With interest rates possibly on a rising gradient until late 2005, monthly mortgage repayments will become an increasing strain on household budgets. The dangers of falling ill or losing a job are rising.

In these circumstances, big lenders will try to boost sales of mortgage payment protection insurance which keeps paying the mortgage when borrowers fall ill have an accident or lose their job.

Although it was the last Tory Government, back in 1994, which cut benefit payments to cover mortgage repayments for homebuyers thrown out of work, the hope that homeowners would fix private cover to fill the gap in their defences has scarcely been borne out.

With personal debt – including mortgages- topping the trillion pound mark, households are move vulnerable than ever to sudden falls in income.

Yet only about 16% of eight million homebuyers – some 2.2 million households – hold mortgage payment protection insurance. The rest must hope that a second income or accumulated savings will tide them over until they get another job – because it may be nine months before state benefits help to cover part of the monthly mortgage repayment.

Sales of such insurance policies are targeted at new buyers who tend to have a lower risk of unemployment than existing homeowners.

However, as this week’s report from Which? Magazine makes clear, borrowers who buy insurance from major lenders could get it much cheaper elsewhere.

In 2003, two-thirds of insurance buyers arranged it through their lender – but only three lenders’ policies make the list of Which? Best buys.

“People are susceptible to high pressure sales techniques when they chase a mortgage” says Simon Burgess, of independent broker Burgesses. “Loan applications can be refused if lenders’ insurance policies are rejected, so buyers might not bother to look for cover elsewhere.

The standard insurance policy pays out for a limited period – typically 12 months, but possibly 18 or 24. But this is usually after a waiting period (one month or two) in which policyholders must be ill/unemployed before a claim is accepted.

Some policies – call 2back to day one2 – pay out as earned income finishes, but other policyholders have to wait 30 or 60 days before they receive any money. On existing mortgages, new policy holders usually have to wait 90 days before they are eligible to a payout – and unemployment must always be “beyond their control”. Those who take voluntary redundancy don’t qualify.

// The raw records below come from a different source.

hexagonal tungsten disulfide (0001)/orthorhombic bismuth vanadate (010) junction by ML-r²SCAN+rVV10 with HSE06 band edges => hole barrier from WS$_2$ into BiVO$_4$ 2.51 eV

Estimates from a network trained on simulations for real and hypothetical materials:

compound	symmetry	functional	width of hyperbolic range [eV]
LaScPd6	P4/mmm, tetragonal	ML-r2SCAN	0.000
Y16Zr8Sn2Se3S3	P-4m2	ML-r2SCAN	0.000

Within ML-r2SCAN+rVV10, the Sb (0001)/1L-BiOI junction is found to have a unrelaxed work of separation of 0.23 J/m².
the AuAl2 (111)/1L-GaTe junction was studied in ML-r2SCAN+rVV10, where its unrelaxed work of separation equals 0.44 J/m².
Within ML-r2SCAN+rVV10, monolayer MoSSe (Se side down) on As(0001) is found to have a unrelaxed work of separation of 0.26 J/m².
Within ML-r2SCAN+rVV10, the Hf (10-10)/1L-antimonene junction is found to have a unrelaxed work of separation of 4.50 J/m².
monolayer antimonene on Mg(10-10) was studied in ML-r2SCAN+rVV10, where its unrelaxed work of separation equals 0.63 J/m².
the Pd (100)/1L-phosphorene junction was studied in ML-r2SCAN+rVV10, where its unrelaxed work of separation equals 3.11 J/m².
the PdBi2/1L-GeSe junction was studied in ML-r2SCAN+rVV10, where its unrelaxed work of separation equals 0.45 J/m².
Within ML-r2SCAN+rVV10, the Cu (100)/1L-SnO junction is found to have a unrelaxed work of separation of 1.24 J/m².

{"compound": "monoclinic LiMgBeAl2PSe4", "space_group": "P21", "method": "ML-r2SCAN", "formation enthalpy [eV/atom]": -1.10}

Properties predicted by machine learning (not first-principles results).

Calculations on Ba6Y4Sb4TeP2 (I4/mmm, #139) with ML-r²SCAN+rVV10 yield a lowest plasma frequency of 0.94 eV. With ML-r²SCAN, we obtain for Dy2Y2SnTe2C (P63mc) a lowest plasma frequency of 1.22 eV.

ML-r²SCANh gives CaBe₃Nb₃Ge₂O₁₃ [Immm] an ε_s of 26.5. ML-HSE06 predicts that LaP3H [P1] has an ε_s of 14.1. ML-PBEsol+U predicts that Zn2WMoO6 [P21/c] has an ε_s of 30.6. ML-r²SCAN and r²SCAN+rVV10 gives TlCeP₂S₇ [P2₁/m] an ε_s of 11.7. ML-r²SCAN+U and HSE06 predicts that Zn2Fe3GaO8 [R-3m] has an ε_s of 13.8. ML-r²SCAN+U and HSE06 predicts that Ba₂AsF₇ [C2/c] has an ε_s of 9.9. ML-r²SCAN+U and HSE06 gives KLi₂MoF₆ [P1̄] an ε_s of 5.93. ML-r²SCAN+U and HSE06 predicts that BaZnNiF6 [P-31c] has an ε_s of 7.4. ML-r²SCAN and r²SCAN+rVV10 gives CsDyHgTe₃ [Cmcm] an ε_s of 13.7. ML-r²SCAN predicts that CdAl₁₂Sn₅O₂₄ [Pm] has an ε_s of 9.3. ML-r²SCAN gives InFeP₂ [I4̄2d] an ε_s of 18.2. ML-r²SCANh predicts that LiGa3P2Se2 [P-4m2] has an ε_s of 9.2.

The Which? Best Buy tables exclude any policies with an initial period longer than 90 days when homeowners can’t claim for unemployment.

There are other headaches with such insurance, says Which? Some policies refuse to pay out if unemployment happens soon after they are sold, and all policies have exclusions on pre-existing illnesses. Cover is variable on back pain and stress related illnesses, two of the commonest causes of loss of regular income.